Subject: Re: [TowerTalk] lightning effects was: Ground Radials Insulated or Not
From: Jim Lux <>
Date: Tue, 07 Dec 2004 13:56:06 -0800
List-post: <>
At 03:14 PM 12/7/2004 -0500, Gary Schafer wrote:
This thing is getting long and drifting off the subject of radials.

Just a few notes on the other stuff:

When I say don't pay too much attention to the NEC codes I am talking about what is and is not effective for the subject at hand.

When the ground tries to absorb a large amount of energy via a lightning rod there are eddy currents that are set up in the ground. That increases the inductance and the impedance.

Inductance and impedance stay the same. I'll buy induced currents (technically not, in this case, eddy currents, but still the same mechanism... current induced by changing magnetic fields). However, just like any other circuit, the medium doesn't change, it's electromagnetic properties don't change, etc.

When in the ground the energy wave travels much slower than it does in air.

Sure.. If the soil has an epsilon of 13 (much beloved by modelers as "average soil") then the propagation speed is about 28% of that in free space (why there's no real thing like a "tuned buried radial".. you probably don't know the ground properties well enough to tune it, and it's so lossy that something like "Q" doesn't really apply).

Current carrying capacity of rods:
The current carrying capacity of ground rods for a safety ground is irrelevant when discussing lightning.

Not totally irrelevant, especially since in many, many installations (and certainly ones that meet code) the ground is the same. Sure, it may have been installed to carry lightning, but the code requires it be interconnected with the "greenwire" ground.
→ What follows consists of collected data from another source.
Relaxed point defects in AgSb2S3Cl (P21/m)

Each is one defect in a periodic cell, named by the atoms that it adds and removes. Nearby atoms may have rearranged, and its site needn't be the most stable one. Unless it was free, the lattice is the bulk crystal's, which may come from another functional.

Cl in place of one S atom (Ag8Cl9S23Sb16, charge +1), loosely relaxed in r2SCAN:
56
Lattice="7.7989 -7.833 0.015 -7.7989 -7.833 -0.015 -5.7768 0 -10.569" pbc="T T T"
Sb 0.386 -8.919 -10.071
Sb -7.367 -12.722 -10.048
Sb -7.361 -8.894 -10.045
Sb -7.344 -4.916 -9.96
Cl -2.999 -12.923 -9.459
Cl -10.815 -8.739 -9.464
Cl -2.973 -8.723 -9.428
Cl -2.988 -5.07 -9.441
S -5.879 -10.807 -9.132
S -5.826 -6.899 -9.087
S 1.89 -6.909 -9.1
S -5.892 -3.01 -9.137
S -8.056 -8.809 -6.953
S -8.018 -5.052 -7.03
Sb -9.84 -6.824 -6.855
Sb -2.192 -10.553 -6.798
Sb -2.067 -2.916 -6.82
S -0.253 -8.825 -6.748
Sb -2.023 -6.746 -6.727
S -0.208 -4.889 -6.723
Ag -5.884 -2.8 -6.569
Ag -5.954 -10.725 -6.485
Ag 2.014 -6.838 -6.524
S -4.115 -12.678 -6.178
Ag -6.065 -6.604 -6.221
S -4.06 -1.023 -6.153
S -4.031 -8.832 -6.133
S -4.008 -4.84 -6.129
Ag 0.48 -12.265 -4.662
Ag -7.191 -8.851 -4.549
S -1.772 -14.697 -4.353
S -1.805 -10.879 -4.351
S -1.784 -6.859 -4.254
S -1.763 -2.839 -4.345
Ag 0.266 -8.942 -4.217
Ag 0.277 -4.8 -4.186
Sb -3.602 -12.597 -3.796
Sb 4.37 -8.808 -3.772
Sb -3.654 -8.621 -3.653
Cl 2.02 -6.893 -3.711
Sb -3.704 -4.89 -3.673
S -5.507 -6.86 -3.65
S 2.145 -10.857 -3.473
S -5.7 -10.763 -3.533
S -0.044 -12.754 -1.475
S 0.022 -8.901 -1.484
S 0.001 -4.933 -1.473
S -0.037 -1.063 -1.494
Cl -2.899 -6.943 -1.116
Cl 4.966 -6.91 -1.089
Cl -2.906 -10.816 -1.004
Cl -2.917 -2.945 -1.017
Sb 1.496 -10.854 -0.855
Sb 1.496 -2.987 -0.918
Sb -6.113 -6.918 -0.323
Sb 1.721 -6.893 -0.315

Cl in place of one Ag atom (Ag7Cl9S24Sb16, charge -2), loosely relaxed in r2SCAN:
56
Lattice="7.7989 -7.833 0.015 -7.7989 -7.833 -0.015 -5.7768 0 -10.569" pbc="T T T"
Sb -7.371 -12.748 -10.155
Sb -7.382 -4.981 -10.09
Sb 0.49 -8.97 -9.818
Cl -2.84 -8.868 -9.599
Cl -10.728 -8.796 -9.641
Sb -7.292 -8.835 -9.613
Cl -2.993 -12.809 -9.492
Cl -2.879 -4.905 -9.469
S -5.807 -14.781 -9.171
S -5.693 -2.986 -9.192
S -5.709 -10.757 -9.12
S -5.843 -6.875 -8.997
S -0.205 -9.332 -7.37
S -7.952 -8.858 -7.055
S -0.341 -4.449 -7.118
Sb -2.198 -10.855 -6.974
S -8.194 -4.938 -6.941
Sb -2.218 -2.771 -6.908
Sb -10.131 -6.734 -6.783
Sb -1.712 -6.53 -6.694
Ag -5.933 -6.774 -6.353
S -4.081 -8.805 -6.262
S -3.918 -4.923 -6.259
Ag -6.134 -10.594 -6.171
S -4.111 -12.85 -6.078
Ag 1.637 -10.46 -6.115
S -4.146 -0.891 -6.032
Cl 0.832 -6.929 -5.851
S -1.712 -10.596 -4.523
S -1.711 -2.887 -4.465
S -1.705 -14.787 -4.387
Ag 0.325 -12.75 -4.436
Ag -7.533 -8.788 -4.296
Ag 0.288 -4.768 -4.273
S -1.857 -6.828 -4.212
Ag 0.258 -8.838 -4.102
Sb -3.609 -8.83 -3.889
Sb -3.763 -4.929 -3.772
S -5.615 -6.737 -3.704
Sb -3.669 -12.752 -3.647
S -5.535 -10.957 -3.637
S 2.207 -10.772 -3.635
Sb 4.236 -8.856 -3.65
S 2.446 -6.81 -3.193
S 0.186 -1.079 -1.617
S 0.053 -12.71 -1.53
S 0.125 -8.791 -1.451
S 0.071 -4.969 -1.487
Cl -2.776 -10.857 -1.08
Cl -2.79 -3.118 -1.114
Cl -2.809 -6.776 -1.028
Cl 5.072 -6.752 -1.026
Sb 1.59 -10.761 -0.655
Sb 1.695 -6.907 -0.654
Sb 1.631 -2.988 -0.672
Sb -6.256 -6.946 -0.639

Cl in place of one Sb atom (Ag8Cl9S24Sb15, charge -2), loosely relaxed in r2SCAN:
56
Lattice="7.7989 -7.833 0.015 -7.7989 -7.833 -0.015 -5.7768 0 -10.569" pbc="T T T"
Sb -7.373 -12.592 -10.084
Sb 0.401 -8.775 -10.095
Sb -7.335 -4.834 -9.839
Sb -7.327 -8.775 -9.712
Cl -2.995 -12.801 -9.467
Cl -10.807 -8.651 -9.474
Cl -2.949 -8.738 -9.523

Quality of lightning ground:
A lightning ground that is "good enough to keep a building from burning down" is not what we are talking about here.
A good lightning ground is one in which equipment is not damaged during a strike. That takes a little more than a "minimum requirement ground".

No ground you can make will save any equipment from a direct lightning strike. The best lightning ground in the world, with a resistance of 0.1 ohm will still rise to thousands of volts, and there's not a heck of a lot of equipment that will take that kind of overvoltage. What will save your equipment is good system design which limits the maximum differential voltage that your equipment will see. The IEEE Emerald book is full of stuff on grounding sensitive electronic equipment.

Voltage gradient:
Voltage differences do occur at different points on the ground due to the resistance of the soil. They also occur because of time delays in the travel of the energy being dissipated in the earth.

This is true of any conductor carrying any non-DC current (or for that matter, radiated electromagnetic energy). I think that if you do the analysis (I haven't done it, so I'm speaking off the cuff here. It might be in the IEEE grounding spec.) you'll find that surface voltage differences across soil will be mostly due to resistive effects, not transient propagation. In a small diameter conductor (i.e. a tower, a lightning grounding conductor, etc.) the inductance will have a significant effect, but in a bulk disspative medium (soil), the inductive effect will be pretty small. In fact, this effect is used for geophysical prospecting: called electromagnetic induction surveys, I think, that looks for an induced voltage that is out of phase with the voltage resulting purely from the resistive component (they use quadrature detection, etc.). I don't recall the relative magnitude of the resistive and inductive component, but I think the inductive component is something like 1000 times smaller.